Typically you would use fishing gear to hunt for the frogs (often called frog gigging), but some hunters will opt to use archery equipment while bowfishing to snag some bullfrogs (bowfrogging). Ja Eggett, the supervisor of the Lee Kay Public Shooting Range Facilities and Grounds explains in detail how to find, catch, and cook them in his blog post on the DWR website:
“Most of the ponds and marshes along the Wasatch Front contain bullfrogs. A quick evening trip and some listening will reveal if you’ve found a spot where bullfrogs are present. They breed from late spring through early summer, during which time you’ll hear males call together in a chorus. Bullfrogs are typically green or gray-brown with brown spots and have easily identifiable circular eardrums — or tympanum — on either side of their heads. Based on how much they have spread, I think you could find them in many locations throughout the state.”
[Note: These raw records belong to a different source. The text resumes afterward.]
DFT results

Calculations on I41/amd Mg2NF(001) on F-43m DyNiSb(100) with r²SCAN+rVV10 yield a W_sep of 1.06 J m⁻², a shortest interatomic distance across the interface of 1.95 angstrom and a dipole potential step across the interface of -1.47 eV.
With r²SCAN+rVV10, we obtain for cubic CaO(100) covered by tetragonal TlAlF4(001) a W_sep of 0.259 J m⁻², a shortest interatomic distance across the interface of 3.18 angstrom and a dipole potential step across the interface of 0.140 eV.
Calculations on I41/amd ScVO4(100) on I-42d AgAlTe2(101) with r²SCAN+rVV10 yield a W_sep of 0.447 J m⁻², a shortest interatomic distance across the interface of 1.80 angstrom and a dipole potential step across the interface of -0.252 eV.
With r²SCAN+rVV10, we obtain for R-3 CaSnO3(01-12) on P42/nmc HfO2(101) a W_sep of 1.68 J m⁻², a shortest interatomic distance across the interface of 2.01 angstrom and a dipole potential step across the interface of -1.77 eV.
With r²SCAN+rVV10, we obtain for P4/mmm Ba2Nb5O9(001) on Cmcm HfSi2(010) a W_sep of 2.17 J m⁻² and a shortest interatomic distance across the interface of 2.14 angstrom.
Calculations on orthorhombic Cu3Sn(100) covered by rhombohedral HgIn(01-12) with r²SCAN+rVV10 yield a W_sep of 1.40 J m⁻², a shortest interatomic distance across the interface of 2.70 angstrom and a work function of HgIn minus that of Cu3Sn of -0.665 eV.
Calculations on Im-3m Na(100) on Fm-3m ThP(100), fit 2 with r²SCAN+rVV10 yield a W_sep of 0.582 J m⁻², a shortest interatomic distance across the interface of 2.74 angstrom and a work function of Na minus that of ThP of -0.163 eV.
With r²SCAN+rVV10, we obtain for rhombohedral Al4C3(0001) covered by cubic MgRh2O4(111) a W_sep of 2.29 J m⁻², a shortest interatomic distance across the interface of 1.87 angstrom and a dipole potential step across the interface of -1.29 eV.
With r²SCAN+rVV10, we obtain for orthorhombic SrCaSi(001) covered by hexagonal CuI(10-10) a W_sep of 1.14 J m⁻², a shortest interatomic distance across the interface of 2.20 angstrom and a dipole potential step across the interface of 1.34 eV.
Calculations on P63/mmc ScTe(10-13) on P-1 Nb2Se9(010) with r²SCAN+rVV10 (remark: this method failed a lab check: work of separation) yield a W_sep of 1.90 J m⁻².
With r²SCAN+rVV10, we obtain for orthorhombic Fe3Al2Si4(021) covered by cubic Nb(100) a W_sep of 4.60 J m⁻², a shortest interatomic distance across the interface of 2.36 angstrom and a work function of Nb minus that of Fe3Al2Si4 of -1.13 eV.
With r²SCAN+rVV10, we obtain for tetragonal CuAlS2(101) covered by orthorhombic Bi2Al4O9(010) a W_sep of 0.572 J m⁻², a shortest interatomic distance across the interface of 1.76 angstrom and a dipole potential step across the interface of -1.57 eV.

Simulation summary

Crystal; System; Theory; Remark; Result
low quartz (SiO₂); Oᵢ, charge -1, spin 1/2, about C1 symmetry, nucleus: O with 2 Si at 1.70 to 1.82 Å, part of the defect and with the most spin; r2SCAN on HSE06 geometries; the sign means little, as η is near 1; e²qQ/h for ¹⁷O -7.37 MHz
Ag; boron hopping between interstitial positions, path: the lowest for long-range travel; RPBE; "a doubtful electronic state; the same calculation in PBEsol missed its lab check"; "pressure derivative of the migration barrier, dE_m/dP 4.3 Å³; biaxial strain sensitivity of the activation energy for migration, (111) plane, tension positive, signed minimum over orientations -99 meV/%; dE_m/dε for in-plane biaxial strain, (111) plane (ε > 0 in tension, max. over orientations) 52 meV/%; lowest (signed) strain coefficient of the migration energy among orientations, under uniaxial tension along [100] -27 meV/%; highest change in migration barrier per unit tensile strain over all orientations, uniaxial stress along [100] 45 meV/%"
low-density non-crystalline InGaZnO₄ (mass density 4.75 g/cm³); "In atom (neighbours O at 2.07, 2.08, 2.11, 2.12 and 2.22 Å; nearest metal Zn at 3.12 Å; 2.6 Å from the defect) at interstitial H (charge 0; as H on metal; nearest metals In at 2.3 Å, In at 2.5 Å, In at 2.6 Å, Ga at 2.7 Å and In at 2.8 Å)"; LAK on r2SCAN geometries; "a learned potential made the glass; the structure isn't a minimum in HSE06; the isotropic part lacks core polarization; this form is never the stable one in HSE06"; "isotropic ¹¹⁵In HFCC -102 MHz; weakest principal hyperfine coupling to the indium-115 nucleus -99.0 MHz; intermediate-magnitude principal value of the ¹¹⁵In hyperfine tensor -102 MHz; ¹¹⁵In A-tensor principal value (largest by absolute value) -106 MHz"
wurtzite GaN with 8.33% Lu on the cation sublattice; (0001) film at -3% biaxial strain, one quasi-random Ga44Lu4N48 cell, single domain; PBEsol; not checked against measurements; "elastic constant C11 351 GPa; elastic constant C12 165 GPa; elastic constant C13 117 GPa; elastic constant C33 388 GPa; elastic constant C44 73 GPa"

Ja goes on in his article to warn potential hunters that it is illegal to transport the frogs while they are still alive. Dues to the invasive nature of the bullfrogs, transporting live ones increases the risk they will spread even further. There is no limit and no season for bullfrog in Utah and a license is not required to catch them, but Ja recommends that you have a fishing license with you if you inadvertently catch a fish to avoid any legal trouble.